Traverse Theatre, Edinburgh
The likes of Brian O'Nolan's epic Irish-Gaelic novel probably won't be seen again, but the Sligo-based Blue Raincoat Theatre Company's audacious stab at bringing it to life is as probably as good as it gets. Although originally published as An Beal Bocht under O'Nolan's Myles na gCopaleen pseudonym rather than his better-known Flann O'Brien moniker, it's to O'Brien that Jocelyn Clarke credits his new adaptation.
Such a flirtation with multiple identities perhaps point to the roots of one Bonaparte O'Conassa, who narrates his own life story, from his messy birth in a fatherless household, to his eventual incarceration from whence he relates his solemn tale. Inbetween, director Niall Henry navigates his cast of five around Jamie Vartan's rural map of a set to lay bare an entire society in flux. With the performing quintet lining up to frame what follows with a disclaimer of sorts, O'Brien's story is transcended to become a thing of even greater marvels. Puppetry, a sweeping string-led score and all manner of physical tics are co-opted into the mix. All of which comes out irresistably silly at times, like when the stealing of a pig resembles the kidnap of a silent movie starlet.

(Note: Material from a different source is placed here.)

r2SCAN+rVV10 gives α-lithium iridate(0 1 0) surface (space group C2/m) (12.6 Å thick film) a surface energy of 2.89 J/m2. MACE-MPA-0 (machine-learned potential) predicts that rhombohedral Sr₂AsCl (space group R3̄m) has a formation energy of -1.73 eV/atom. PET-OMAD-S (machine-learned potential) predicts that orthorhombic CaGaAl₂ (space group Pnma) has a shear modulus (Hill average) of 34.22 GPa, a Young's modulus (Hill average) of 83.10 GPa, a Poisson's ratio (Hill average) of 0.214, a longitudinal speed of sound in a polycrystal of 5.422 km/s, a transverse speed of sound in a polycrystal of 3.269 km/s and an elastic Debye temperature of 388.6 K. rVV10 predicts that a sheet of HfSn2PtSe8 (space group Cm) (1 layer) has an electron affinity of 5.08 eV. MS-B86bl gives triclinic Pd₂Sn₂Te₅Se₃ (space group P1) a density of states within about 0.4 eV of the Fermi level of 0.495 states/eV per atom. HSE12s+SOC gives Heusler Ni₂CuSb(1 1 0) surface (4.2 Å thick film) a calculated band gap of 0.00 eV. B1WC gives V_Ga× (site 2 of 4) in monoclinic Ga₄Al₃N₅P₂ (space group Cm) (28 atoms/cell) (remark: doubtful: the moment doesn't fit the electron count, so bands are partly filled on this k-mesh) a calculated widest gap near the Fermi level of 0.334 eV, a calculated gap between filled and empty levels of 0.000 eV, a net spin moment of the cell of 2 μB and a largest spin moment on one atom of 0.509 μB. r2SCAN+SOC predicts that V_Te× (site 2 of 7) in monoclinic HfZr₃SeTe₇ (space group Pm) (24-atom cell, chemical potentials of the pure elements) (remark: doubtful: it includes the strain energy of another functional's geometry) has a formation energy of 3.14 eV. DFT-PBEsol predicts that monoclinic Cr₄Fe(1 0 0) surface (space group C2/m) (11.5 Å thick film) has a density of states within about 0.2 eV of the Fermi level of 1.134 states/eV per atom, a spin polarisation near the Fermi level of 24.17 % and a largest spin moment on one atom of 1.639 μB. OFR2 predicts that monoclinic Nb₃Rh₇(1 0 0) surface (space group C2/m) (6.9 Å thick film) has a density of states within about 0.2 eV of the Fermi level of 0.770 states/eV per atom. DFT-HSE06 predicts that cubic ZrAu₂Al(1 1 0) surface (space group Fm3̄m) (9.3 Å thick film) has a calculated band gap of 0.00 eV. TPSSh gives Fᵢ× in rhombohedral RuAgBi₂O₆ (space group R3) (30 atoms/cell) (remark: doubtful: the run may have ended in a false, metastable or unconverged electronic or spin state) a calculated gap between filled and empty levels of 0.000 eV, a net spin moment of the cell of 6.001 μB and a largest spin moment on one atom of 1.856 μB. DFT-HSE06 predicts that monoclinic NiAu₂(0 0 1) surface (space group C2/m) (20.1 Å thick film) has a net magnetic moment of 0.34 μB/atom. PBEsol0+SOC predicts that RbTlIn2I2Cl2 (space group P2/m) has a shear modulus (Hill average) of 6.05 GPa, a Young's modulus (Hill average) of 16.23 GPa, a highest zone-centre vibration of the computed cell of 105.7 cm⁻¹, a Poisson's ratio (Hill average) of 0.342, a longitudinal speed of sound in a polycrystal of 2.360 km/s and a transverse speed of sound in a polycrystal of 1.156 km/s. DFT (LDA) gives a neutral Ir vacancy (site 1 of 2) in CrIr2Rh (space group I-4m2) (32-atom cell) a density of states within about 0.4 eV of the Fermi level of 1.020 states/eV per atom, a spin polarisation near the Fermi level of 15.81 % and a largest spin moment on one atom of 1.303 μB. DFT-PBEsol gives tetragonal HfTaNb₂Ni₄Si₈ (space group I4mm) a volume of 13.7 Å³/atom. DFT-r2SCAN predicts that cubic Sc₂Ni₆B(1 1 1) surface (space group Fm3̄m) (17.3 Å thick film) has a surface energy of 1.75 J/m2. LDA (VWN) predicts that Sr2Hg4In2BiSb (space group Cm) has a density of states within about 0.4 eV of the Fermi level of 0.313 states/eV per atom. BEEF-vdW predicts that the (110) surface of Fr2Ni3Te4 (space group Fmmm) (8.6 Å film) has a work function of 3.49 eV. r2SCAN-L gives I substituting for Te in Y2TeSe (space group P4mm) (1 in 8) a density of states within about 0.4 eV of the Fermi level of 0.507 states/eV per atom. DFT-HSE06 predicts that the (001) surface of KNaRu2O6 (space group C2/c) (13.7 Å film) (remark: not the ground state; doubtful) has a largest spin moment on one atom of 0.639 μB. DFT-r2SCAN gives rhombohedral Ti₂Ni₃Cu₃(101̄0) surface (space group R32) (3.9 Å thick film) a calculated band gap of 0.00 eV. DFT-HSE06 predicts that tetragonal Ti₂Te(1 0 1) surface (space group I4/mmm) (13.0 Å thick film) (remark: doubtful: it includes the strain energy of another functional's geometry) has a surface energy of 1.66 J/m2. DFT-r2SCAN gives Te_Al in chalcopyrite copper aluminium diselenide (space group I4̄2d) (1/8 substitution) a calculated gap between filled and empty levels of 0.000 eV.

Computed values

At the HSE06 on r2SCAN geometries level, an O atom (bonded to 2 In and 2 Zn; 2.43 Å from the defect) at an O vacancy (charge +2; the missing O was bonded to 2 In and 2 Zn; nearest metals In at 2.2 Å, Zn at 2.2 Å, Zn at 2.2 Å, In at 2.3 Å and Zn at 3.6 Å) in amorphous In-Ga-Zn oxide (In:Ga:Zn = 5:1:6) (remark: such values missed their lab check; a learned potential made the glass; includes a lasting rearrangement of the glass; the sign means little, as η is near 1) shows a ¹⁷O quadrupolar coupling constant C_Q of -2.67 MHz. According to HSE06-D3(BJ)//r2SCAN+rVV10 with a CCSD(T) cluster correction, the etch step (*Si)(*SiF)2SiF + H2O(g) → (*Si)(*SiF)SiF(OH) + *SiHF (H2O breaking the Si-Si chain bond) on Si(110), with one F on each top Si atom (1.25 nm² cell) (remark: not checked against measurements) has an initial-state adsorption energy Ead (negative for binding) of -0.31 eV and an E(product) − E(separated reactants) of -0.12 eV. According to r2SCAN+rVV10, a free-standing brookite TiO2(010) slab with 3 cation layers (bare slab, Miller indices for a 9.2 × 5.4 × 5.1 Å cell) (remark: not checked against measurements) has a mean Bader charge of the cations in cation layer 1, counted inward from the surface and averaged over the two faces of 2.26 e and a mean Bader charge of the cations in cation layer 2, counted inward from the surface and averaged over the two faces of 2.32 e. At the ωB97M-V//ωB97X-D3(BJ) level, the gas-phase dissociative electron attachment e⁻ + AlMe2(SiCl3) → AlMe(SiCl3)⁻ + CH3 (remark: not checked against measurements) shows a 0 K thermochemical limit for the reaction of 1.31 eV. At the LAK on r2SCAN geometries level, an In atom (neighbours O at 2.16, 2.18, 2.18, 2.24, 2.24 and 2.26 Å; nearest metal Ga at 2.97 Å; 2.87 Å from the defect) at interstitial H (charge 0; as H on metal; nearest metals Zn at 1.8 Å, Zn at 2.4 Å, Ga at 2.4 Å, In at 2.5 Å and In at 2.9 Å) in amorphous InGaZnO4 (remark: a learned potential made the glass; this form is never the stable one in HSE06) shows a s-like net spin within the atom's PAW radius of -0.002 electrons, an α minus β p-electron population in the atom's PAW sphere of -0.002 electrons and a local d spin magnetization in the PAW sphere of -0.001 electrons. At the PBEsol + Landauer transport level, Mn substituting for Cu at the (211) twin boundary in θ-CuAl2 (number of solute atoms per unit GB area = 2.71 nm⁻²) (remark: the same calculation in r2SCAN missed its lab check on pure metals' clean boundaries; may include another fault beside the boundary; what a magnetic solute adds depends strongly on the functional; the functionals differ on the solute's moment; may not be converged) shows a spin-up specific resistance of 2.09 fΩ m² and an AR_↓ of 2.33 fΩ m². At the LAK ΔSCF on r2SCAN geometries level, a hydroxyl's O at interstitial H (charge -1; with two electrons trapped on metals) in amorphous In-Ga oxide (In:Ga = 1:5) (remark: a learned potential made the glass; some sites include a lasting rearrangement of the glass; most sites are probably less stable than at charge +1) shows an O 1s ΔBE spread (1σ over 8 sites) of 0.41 eV. According to r2SCAN+rVV10 with PBEsol's Born charges and ε∞, anatase TiO2 with 2 Al for Ti and 2 Sb for Ti in 8 formula units (lowest arrangement found, stress-free, space group C2/m, the ideal anatase cell's axes a ≤ b, single domain at 0 K and fixed strain) (remark: this method missed its lab check) has a ΔD/(ε0 ΔE) along b between E = ±1 MV/cm of 30.3, a ΔPb from 0 to 1 MV/cm (E ∥ b) of 2.59 μC/cm2 and an energy storage density at 1 MV/cm along b of 1.28 J/cm³. According to ωB97M-V//ωB97X-D3(BJ), gaseous GeCl2(NH2)⁺ (cation of: amidodichlorogermanium) has a ground-state 2S + 1 value of 1. At the rev-vdW-DF2 level, H2 adsorbed on Si-terminated CoSi2(111) with 16.1 × 10¹⁴ atoms/cm² of predeposited Si (slab area 1.12 × 10⁻¹⁴ cm² per cell) shows a net Bader charge of the adsorbate of -0.01 e, a Δφ on adsorption of -0.01 eV and a maximum harmonic vibrational wavenumber of the adsorbate of 4274 cm⁻¹. According to HSE06 ΔSCF on r2SCAN geometries, Si(B) in hexagonal BN (at the measured lattice, charge +1, atom: N with 3 B at 1.53 Å and 1 Si at 1.96 Å, 2.0 Å from the defect) (remark: such values missed their lab check) has a change in nitrogen 1s binding energy from its perfect-crystal value of 2.62 eV. According to LDA, tetragonal (P42/nmc) HfO2 with Ba on 3.12% of the cation sites and compensating vacancies on 1.56% of the O sites (clamped to the polar phase's (001) plane at +1% biaxial strain, in its own lowest orientation, one quasi-random Hf31BaO63 cell) (remark: not checked against measurements; the tetragonal cell is distorted, and is tetragonal only on average) has a short lattice constant of the pseudocubic cell of 5.024 Å, an intermediate axis length of the pseudocubic unit cell of 5.028 Å and a length of the longest pseudocubic cell edge of 5.254 Å. According to r2SCAN+rVV10//rev-vdW-DF2, solid Ru(C5H4I)(C5H5) (C5H4I has SMILES Ic1cc[cH-]c1) (molecular crystal, space group Pc, 4 formula units per primitive cell, hypothetical packing copied from the Fe analogue) (remark: the same calculation in rev-vdW-DF2 missed its lab check on differences between like compounds) has a vibrationless sublimation energy Δ_subE at 0 K of 102.0 kJ/mol and a heat of sublimation at 298 K (approximated as static energy − 2RT) of 97.1 kJ/mol. According to a collision-limit estimate on PBE0-D3(BJ), the gas-phase reaction Ga(OtBu)3 → Ga(OtBu)2 + OtBu (remark: not checked against measurements) has a maximum possible log10 k∞ at 200 °C, k∞ in s⁻¹ of -18.8, a maximum possible log10 k∞ at 300 °C, k∞ in s⁻¹ of -11.9 and a maximum possible log10 k∞ at 400 °C, k∞ in s⁻¹ of -7.0. According to HSE06 on r2SCAN geometries, an ordered alloy with B substituting for 1 of 16 Ge atoms in Ge (space group Fd-3m) (charge-neutral Ge15B cell with F-43m symmetry, under [111] uniaxial tensile stress, remaining stresses zero) (remark: not checked against measurements; a rough estimate, from a coarse k-mesh; earlier instabilities weren't tested) has a theoretical tensile strength (estimated at the strain of the r2SCAN stress peak) of 15.6 GPa. At the ωB97M-V//r2SCAN+rVV10 level, the reaction Si-H* + aniline → Si-NHPh* + H2 on 2×1 reconstruction of the Si0.5Ge0.5 (100) surface terminated with one hydrogen per dimerized atom (1.22 nm² of surface per supercell) (remark: not checked against measurements; one random arrangement of the alloy) shows an adsorbed-product state energy with respect to the isolated reactants of -0.56 eV, a reaction energy to the fully separated products, referenced to the separated reactants of -0.48 eV and a desorption energy E_des of the gas-phase product of 0.08 eV.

There are some serious points being made, however, about how Bonaparte has the Gaelic all but beaten out of him as he is forced to take on a name that isn't his own. At the show's centre is Sandra O'Malley's turn as Bonaparte. Sporting a backwards-turned flat cap, O'Malley's richly-voiced monologues lends things a gravitas heightened by Bonaparte's first and last meeting with his father, as the baton of misrule is passed between them.